The company’s strategy involves skipping dealerships and offering consumers direct online sales and leasing. That will help it reduce costs and compete with traditional gas guzzlers, Alexander Klose, vice president for overseas operation, told the Financial Times (paywall). The U5, he added, will be priced at less than €40,000 ($44,700).
On the leasing front, Aiways is talking to Vehiculum, a German startup offering an online leasing marketplace. Klose didn’t say how much it would cost to lease the U5, but he did mention that agreements of less than a year would not be offered. By contrast, Lynk & Co branded vehicles, made by Chinese carmaker Geely, will be offered in Europe next year via monthly subscription.
Aiways’s timeline might be too ambitious, however. Due to government restrictions in China, the company only recently secured a license to manufacture cars.

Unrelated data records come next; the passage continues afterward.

Simulation summary

r²SCAN gives an extra In atom in organosilicate glass (SiCOH) with one methyl group to three Si (charge 0, mean over cells' lowest sites) (remark: this method missed its lab check; the glass is a bond-switching model) a distance from In to its nearest neighbor of 2.92 Å.
r²SCAN gives one excess In atom in hydrogenated a-SiN at 20 at.% H (charge 0 e, most stable site in each amorphous cell, cell-averaged) (remark: this method missed its lab check; the glass is a bond-switching model; the guest binds to a flaw of the glass in some cells) a distance from In to its nearest neighbor of 2.60 Å.
r²SCAN gives an extra In atom in amorphous Si2N2O (charge +2, mean over cells' lowest sites) (remark: this method missed its lab check; a learned potential made the glass; the guest binds to a flaw of the glass in some cells) a distance from In to its nearest neighbor of 2.15 Å.
r²SCAN predicts that Ga-site In at an a+c mixed threading dislocation (TMD) in GaN (#186) (slip vector 1/3⟨11-23⟩, slip plane (1-100), line sense [0001], minimum-energy core found, single defect in a cell 10.4 Å long along the line) has a nearest-neighbor distance of In at the dislocation core, charge state 0 of 2.18 Å, a Löwdin charge on In at the dislocation core in charge state 0 of 0.97 e, a distance from the dislocation core center to the most stable site, q = 0 of 3.8 Å and a percentage excess in Voronoi volume, in the pristine core, at its preferred site in charge state 0 of 16.0 %.
r²SCAN predicts that normal-density amorphous SiO2 prepared by bond switching with a single In interstitial (charge +2 e, most stable site in each amorphous cell, cell-averaged) (remark: this method missed its lab check; the glass is a bond-switching model) has a distance from In to its nearest neighbor of 2.25 Å.
r²SCAN predicts that In substituting for Si at the Lomer dislocation in Si (#227) (Burgers vector 1/2⟨110⟩, line along ⟨110⟩, glide plane (001), core structure: 5/7 ring, one defect per 15.4 Å of line) (remark: the crystal between the cell's cores is strongly sheared) has a nearest-neighbor distance of In at the dislocation core, charge state -1 of 2.6 Å, a Löwdin charge on In at the dislocation core in charge state -1 of -0.03 e, a distance from the dislocation core center to the most stable site, q = -1 of 3.0 Å and a percentage excess in Voronoi volume, in the pristine core, at its preferred site in charge state -1 of 20.7 %.
GGA-PBEsol gives In solute substituting for Mo at the edge dislocation with Burgers vector 1/2⟨111⟩ in Mo (#229) (1/2⟨111⟩(110) slip system, dislocation line along ⟨112⟩, one defect every 7.7 Å along the dislocation) a shortest interatomic distance to In in the bulk crystal of 2.79 Å and a Löwdin partial charge of In in bulk material of -0.79 e.
GGA-PBEsol gives In solute substituting for Al at the edge dislocation with Burgers vector 1/2⟨110⟩ in Al (#225) (1/2⟨110⟩(111) slip system, dislocation line along ⟨112⟩, one defect every 9.8 Å along the dislocation) a shortest interatomic distance to In in the bulk crystal of 2.91 Å and a Löwdin partial charge of In in bulk material of -0.09 e.
r²SCAN gives an interstitial In impurity in hydrogenated silicon carbonitride dielectric (amorphous SiCN:H, [H] = 39 at.%) (charge +1 e, most stable site in each amorphous cell, cell-averaged) (remark: this method missed its lab check; the glass is a bond-switching model) a distance from In to its nearest neighbor of 2.50 Å.
r²SCAN gives one extra In atom in organosilicate glass (SiCOH) with a 1:1 methyl:Si ratio (charge +2 e, most stable site in each amorphous cell, cell-averaged) (remark: this method missed its lab check; the glass is a bond-switching model) a distance from In to its nearest neighbor of 2.31 Å.
r²SCAN gives an extra indium atom in amorphous SiO2 with an OH content of one group per six Si atoms (charge 0 e, most stable site in each amorphous cell, cell-averaged) (remark: this method missed its lab check; the glass is a bond-switching model) a distance from In to its nearest neighbor of 1.77 Å.
RPBE predicts that In substituting for Co at the basal ⟨a⟩ edge dislocation in Co (#194) (Burgers vector b = 1/3⟨11-20⟩, dislocation line ∥ ⟨1-100⟩, glide plane (0001), defect spacing along the line 8.7 Å) has a shortest bond length of In at the dislocation core of 2.57 Å, a Löwdin Q(In), core site of -1.12 e, a local magnetic moment of In at the dislocation core (Hirshfeld partitioning) of 0.10 μ_B, a lowest-energy site to core center distance of 3.1 Å and a percentage excess in Voronoi volume at its preferred site in the pristine core of 6.3 %.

Partnering with Chinese automaker Jiangling Motors (link in Chinese), it will start mass-producing the U5 for the domestic market in September, just eight months before it wants to deliver the model to Europe, which has different safety standards.
A delay would come as little surprise: China’s BYD, the world’s biggest EV maker (paywall), has postponed its plans to sell electric cars in the US at least three times.
And, of course, success is far from guaranteed. “Chinese automakers have attempted many different methods to enter overseas markets,” Quin Garcia, managing director at San Francisco-based Autotech Ventures, told Quartz, “The fundamental question I would ask is, ‘What would cause a European consumer to choose the Chinese Aiways vehicles over other vehicle offerings available to these consumers in the European market?'”
China, for all its automotive ambition, exported only around 760,000 passenger cars (link in Chinese) last year.
Meanwhile, auto sales in China contracted last year for the first time in two decades, a decline that is likely to continue amid an economic slowdown. Of course, that gives Chinese carmakers all the more motivation to gain a foothold in overseas markets. Great Wall Motors aims to boost its shipments to South Africa, Chile, and Russia by a third this year.
Electric vehicles remain a bright spot for China. Even amid last year’s slowdown, EV sales continued to grow. The government sees electrics as a way for Chinese automakers to gain a foothold in developed markets. And with trade war tensions clouding prospects in the US, Europe appears to be a more promising destination at the moment.
How well Aiways performs there will be closely watched.